The Poetics folio for our tenth issue contains the work of over a hundred poets. The variation in style, tone, and subject might have been surprising were this a selection of poems from another era. But ours is a time of great diversity, “a moment when idiosyncrasy rules to such a degree and differences are so numerous that distinct factions are hard, even impossible, to pin down” writes Cole Swensen in her introduction of the recently-published A Norton Anthology of New Poetry: American Hybrid. Swensen continues, “Instead, we find a thriving center of alterity, of writings and writers that have inherited and adapted traits developed by everyone from the Romantics through the Modernists to the various avant-gardes, the Confessionalists, Allen’s margins, and finally to Language poetry and the New Formalists.” Readers will find all kinds of hybridization here, as well as poems that fit more clearly in each of the schools mentioned. Notable are Kenneth Harrison’s “Three Scenes the Voice Can See” for its use of dramatic monologue and lineation, and excerpts from Jonathan Monroe’s “Demosthenes’ Legacy” in which an abecedary form is superimposed upon a series of fictional texts inspired by the likes of Borges and Drunken Boat’s own poster poet, Rimbaud.
There are poems of great restraint and deft control, like Nancy Kuhl’s “Rosary” and Astrid van Baalen’s short erotic poem “Tongue and Groove,” as well as poems driven by antic energy, like “Southern Gothic with Doric Columns” in which Matthew Terhune spins deft depictions of some very colorful characters.
We include Jane Hirshfield’s “Three-Legged Blues” an unusually humorous poem by a poet known for her contemplative work. Listen to the poem’s adaptation by singer-songwriter David Fredrick Lochelt into lively harmonica-laden blues.
At the opposite end of the emotional spectrum you’ll find Reetika Vazirani’s “Born”, one of her final poems before her suicide in 2003 (from her posthumous collection, Radha Says, Drunken Boat Media’s inaugural publication later this year.)
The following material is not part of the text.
DFT results

With LDA, we obtain for Zr2S3Se [P3m1] (remark: doubtful: the gap is so narrow that the bands may be inverted) an electron effective mass m* of 0.48 mₑ. With GGA-PBE, we obtain for ScTaO4 [Cmmm] (remark: doubtful) an electron effective mass m* of 0.87 mₑ. Calculations on ordered Sn0.2Si0.8C [P3m1] with SCAN yield an electron effective mass m* of 0.34 mₑ. Calculations on ScSi2VO8 [I-4m2] with mBJ (remark: doubtful) yield an electron effective mass m* of 4.55 mₑ. Calculations on indium(III) fluoride (InF3) [Pm-3m] (on the lattice of ScF3) with GGA-PBE yield an electron effective mass m* of 0.43 mₑ. Calculations on ordered BaZr0.5Ti0.5O3 [P4/mmm] with GGA-PBE (remark: doubtful) yield an electron effective mass m* of 0.72 mₑ. Calculations on ordered AlP0.2As0.4Sb0.4 [Cm] (+2.4% uniaxial strain along [001], other dimensions held) with GGA-PBE (remark: doubtful) yield an electron effective mass m* of 0.37 mₑ. Calculations on ordered GeS0.25Te0.25Se0.5 [Pm] with rVV10 yield an electron effective mass m* of 0.24 mₑ. With GFN1-xTB (tight binding), we obtain for AlB5P6 [Cm] (+1.6% uniaxial strain along [100], other dimensions held) an electron effective mass m* of 0.15 mₑ. Calculations on CuCoTiO4 [Imma] with vdW-DF-C09 (remark: doubtful) yield an electron effective mass m* of 1.32 mₑ. With r²SCAN, we obtain for Pb2TiHfO6 [P4/mmm] (remark: doubtful) an electron effective mass m* of 0.80 mₑ. Calculations on cubic diamond (carbon) (-0.5% biaxial strain in the (001) plane) with PBEsol+D3 yield an electron effective mass m* of 0.39 mₑ. Experimentally, unstrained C (diamond, Fd-3m) has an electron mass of 0.386 m_e (single crystal, conductivity, time-resolved cyclotron resonance). Calculations on tetragonal potassium niobium oxide (-0.75% uniaxial strain along [110]) with WC yield an electron effective mass m* of 0.38 mₑ. Calculations on ordered MoS0.25Se1.75 [P3m1] (-0.5% biaxial strain in the (0001) plane) with GFN1-xTB (tight binding) (remark: doubtful: it relaxed to a cell whose proportions differ from the given one's by over 8%) yield an electron effective mass m* of 0.90 mₑ. Calculations on Ge4SSe3 [Pm] with r²SCAN yield an electron effective mass m* of 0.30 mₑ. With vdW-DF-cx, we obtain for Sc2Al2BN5 [R3m] an electron effective mass m* of 1.80 mₑ.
rev-vdW-DF2 run on Pd2TeSe3 [Pc], -0.75% biaxial strain in the (010) plane finished: electronic density of states near the Fermi level (within about 0.4 eV) = 0.582 states/eV per atom, E_strain = 0.680 meV/atom, average in-plane stress (tensile positive) = -0.617 GPa
DFT (r2SCAN) run on Ti2Co4GaAl [#123], P4/mmm order with 67% unlike pairs finished: electronic density of states near the Fermi level (within about 0.4 eV) = 0.328 states/eV per atom, spin polarization around the Fermi energy = 81.40 %, largest single-site spin moment (m_max) = 0.865 μ_B, configurational energy relative to the ordered P4/mmm structure containing 100% unlike pairs = 94.69 meV/atom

In Drunken Boat’s ninth issue, Stephen Burt wrote: “to build a poem is at once to make a structure an imagined consciousness can inhabit, out of which that consciousness speaks, and to engage in a kind of competition, to do something difficult according to rules.” The poets whose work we feature in this, our tenth issue, have used rules in a myriad of ways, from the formal constraints of the villanelle in Steven Kistulentz’ “Sinatra Villanelle” and the litany (see Kim Addonizio’s “You”) to various “fractured” versions of received form. Be sure to read Marilyn Nelson’s poems from her forthcoming collection about life in the 18th century African American settlement in Seneca Falls, NY.
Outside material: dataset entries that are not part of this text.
Simulation summary

crystal; space group; case; theory; result; experimental value
tetragonal Mn1 Ta4; I4/m; -; r2SCAN meta-GGA; electronic DOS in a window of about ±0.2 eV centered on the Fermi energy 0.778 states/eV per atom; -
trigonal As2 Hf2 Se1; P-3m1; -; AM05; lowest zone-centre optic mode frequency (negative when imaginary) 59.11 cm^-1; -
ZrTa2Mo; P4/mmm; -; PET-OMat-S (machine-learned potential); "modulus of rigidity (Hill average) 38.59 GPa; E_VRH 106.7 GPa; elastic modulus C11 266.7 GPa; elastic modulus C12 111.1 GPa; elastic modulus C13 99.41 GPa; elastic modulus C33 214.4 GPa"; -
ZnCdHg2Te4; P-42m; -; PET-OMAD-S+D3(BJ) (machine-learned potential); bulk modulus K 47 GPa; -
monoclinic Al3 As4 Ga5 P3 Sb1; Pm; -; HSE06 hybrid DFT; "ρ_calc 4.318 g/cm³; ⟨dNN⟩ 2.413 Å; a 6.935 Å; lattice constant b 4.003 Å; length of lattice vector c 13.28 Å; conventional unit-cell parameter β 100.1 deg"; -
triclinic Pt1 S4 Se2 Te2 Ti3; P1; -; rVV10; bulk modulus K 35 GPa; -
trigonal S1 Sn6 Te5; P-3m1; -4.5% equibiaxial strain in (10-10), other strain components zero; PET-OMat-S (machine-learned potential); lowest zone-centre optic mode frequency (negative when imaginary) 32.86 cm^-1; -
monoclinic K2 Pb1 Te4 Zr1; P2/m; -; SevenNet-0 (machine-learned potential); "modulus of rigidity (Hill average) 8.86 GPa; E_VRH 23.33 GPa; νH 0.316; longitudinal sound speed in the polycrystalline material 2.545 km/s; speed of sound (shear waves, polycrystal) 1.321 km/s; Debye temperature from elastic constants 133.0 K"; -
orthorhombic C1 N1; Pnnm; -; B3LYP; atomic volume 6.2 A^3/atom; -
K3AlP2; Ibam; -; GGA-PBEsol; "hole effective mass (harmonic mean over directions) 1.035 mₑ; modulus of rigidity (Hill average) 13.45 GPa; E_VRH 33.68 GPa; νH 0.253; longitudinal sound speed in the polycrystalline material 4.493 km/s"; -
L12 MnPt3; Pm-3m; +2% biaxial strain in the (111) plane, other dimensions held; PBEsol+SOC; calculated bandgap 0.00 eV; -
PbHg3ZnS5; R3m; -; r2SCAN meta-GGA; atomic volume 26.2 A^3/atom; -
cubic strontium chloride; -; -; r2SCAN meta-GGA; "modulus of rigidity (Hill average) 15.19 GPa; E_VRH 40.20 GPa; elastic modulus C11 74.13 GPa; elastic modulus C12 19.84 GPa; elastic modulus C44 10.09 GPa; νH 0.323"; shear modulus 14.34 GPa (fluorite, 300 K, Hill average of single-crystal constants, pulse ultrasonic elastic constants), C11 70.2 GPa (195 K, ultrasonic pulse echo), C12 16.4 GPa (195 K, ultrasonic pulse echo), C44 9.45 GPa (fluorite, single crystal, 300 K, ultrasonic), Poisson's ratio 0.313 (fluorite, 300 K, Hill average of single-crystal constants, pulse ultrasonic elastic constants)
cubic Al1 Cl6 Cs2 Li1; Fm-3m; under biaxial strain of +0.75% in the (111) plane; vdW-DF-cx; lowest zone-centre optic mode frequency (negative when imaginary) 62.52 cm^-1; -
tetragonal Au2 Hf1 In1; P4/mmm; -; HSE06 hybrid DFT; "elastic modulus C13 100.3 GPa; elastic modulus C33 136.2 GPa; elastic modulus C44 5.38 GPa; νH 0.444; longitudinal sound speed in the polycrystalline material 2.872 km/s; speed of sound (shear waves, polycrystal) 0.912 km/s"; -
rhombohedral As2 In7 P5; R3m; -; r2SCAN meta-GGA; heat of formation -0.38 eV atom⁻¹; -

First-principles data

| compound | symmetry | method | result |
|---|---|---|---|
| Al2GaV5 | I4/mmm, no. 139 | r²SCAN | shortest Al–Al bond length 2.61 Å; closest V–Ga contact distance 2.61 Å; shortest V–V bond length 2.61 Å |
| D03 Fe3Co | Fm-3m | r²SCAN | elastic stiffness constant C11 300 GPa; elastic stiffness constant C12 154 GPa; elastic stiffness constant C44 124 GPa |
| InZnBa3 | Cmcm, no. 63 | r²SCAN+rVV10 | small-sphere absorption in water over the 400–700 nm range 36 μm²/μm³; small-sphere absorption in water over the 700–1350 nm range 7.1 μm²/μm³ |
| Mn5Ir | Cmmm | r²SCAN | bare plasma frequency ωpl 3.28 eV; root-mean-square Fermi velocity 3.86 ×10⁵ m/s; resistivity–mean free path product (ρλ) 19.1 ×10⁻¹⁶ Ω m²; minimum unscreened plasma frequency 2.21 eV; largest principal plasma frequency 3.96 eV; figure of merit ρλ along the optimal transport axis 13.6 ×10⁻¹⁶ Ω m² |
| PbInNa | P4/nmm, no. 129 | r²SCAN | average volume per atom 30.1 Å³/atom |
| MgFr2Te2 | Ibam, no. 72 | r²SCAN+rVV10 | theoretical E_gap 2.35 eV |
| InCaCs2Sb2 | Ibam, no. 72 | r²SCAN+rVV10 | E_form -0.72 eV atom⁻¹ |
| AlCuPdLa | R3m, no. 160 | r²SCAN | ħω_p (intraband, unscreened) 4.92 eV; smallest eigenvalue of the unscreened plasma frequency tensor 3.19 eV; energy of the lowest plasmon mode 12.18 eV; plasmonic quality factor −ε1/ε2 at 633 nm 0.60; solar absorptance αs (opaque) 38 %; luminous transmittance T_lum for a 10 nm thin film 41 % |
| Al2ZnZr3 | P4/mmm, no. 123 | r²SCAN | small-sphere absorption in water over the 400–700 nm range 15 μm²/μm³; small-sphere absorption in water over the 700–1350 nm range 6.2 μm²/μm³ |
| TiTlNa2Cl6 | P1, no. 1 | r²SCAN+U+rVV10 shifted to the HSE06 gap | long-wavelength refractive index 1.80; high-frequency relative permittivity 3.25; index of refraction n for 589 nm light 1.85; long-wavelength birefringence 0.019; Δn at 589 nm 0.023; photon energy at which the direct absorption coefficient reaches 1 μm⁻¹ 2.81 eV |
| PdPtAgAu | R3m | HSE | theoretical E_gap 0.00 eV |
| C14H8N2O8 | P-1, no. 2 | r²SCAN+SOC | VB spin splitting 0.00 meV; linear-in-k valence-band spin-splitting parameter 0.00 eV Å; magnitude of the conduction-band spin splitting 0.00 meV; spin-splitting coefficient α for conduction electrons 0.00 eV Å |
| Al2Cu4Ti3 | P-3m1, no. 164 | r²SCAN | EFG tensor eigenvalue Vzz for Al -0.84 ×10²¹ V/m²; aluminum electric field gradient (EFG) asymmetry parameter 0.00; magnitude of e²qQ/h at the Al site 2.97 MHz; highest ν_NQR(Al) 0.890 MHz |
| Pt2CoTi3 | P4/mmm, no. 123 | r²SCAN | bandwidth of hyperbolic dispersion 0.00 eV; avg. Im ε_inter for λ from 800 to 2500 nm 47 |
| Ga2PbO4 | Ama2, no. 40 | r²SCAN | elastic stiffness constant C11 113 GPa; elastic stiffness constant C12 41.5 GPa; elastic stiffness constant C13 37.2 GPa; elastic stiffness constant C22 105 GPa; elastic stiffness constant C23 43.7 GPa; elastic stiffness constant C33 142 GPa |
| TmNa3Cl6 | R-3, no. 148 | r²SCAN+rVV10 | me* 4.90 m0 |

Other poets have used elegy as a means to explore ambivalence (see Hayden Saunier’s “Your Suicide Script” in memory of beloved teacher and provocateur Liam Rector) and larger issues of race and war through the death of a childhood friend (see “Peter Wu’s Poem” by David Mura.)
There is new work by acclaimed poets Brenda Hillman, Elizabeth Willis, and Amy Gerstler, each of whom continues to expand, even punch through, the boundaries of her previous work. There are poems, too, by students, bankers, librarians, poems by Americans of all races as well as from around the world. It is a great joy to find among the hundreds of poetry submissions we receive each month a number of gems well worth publishing. We’re very grateful to our nine poetry readers, each of whom holds an MFA, who devote hours each month to careful reading of our submissions.
I recently read a piece by Adam Kirsch, who wrote of the elemental human urge for recognition this way: “Because there is not enough money in the world, people steal; because there is not enough power, people do violence; because there is not enough recognition, they make art.” We at Drunken Boat are privileged to give recognition to the hundred-plus poets whose art has captivated us. Join us in celebrating what these poets have done; what poetry can do.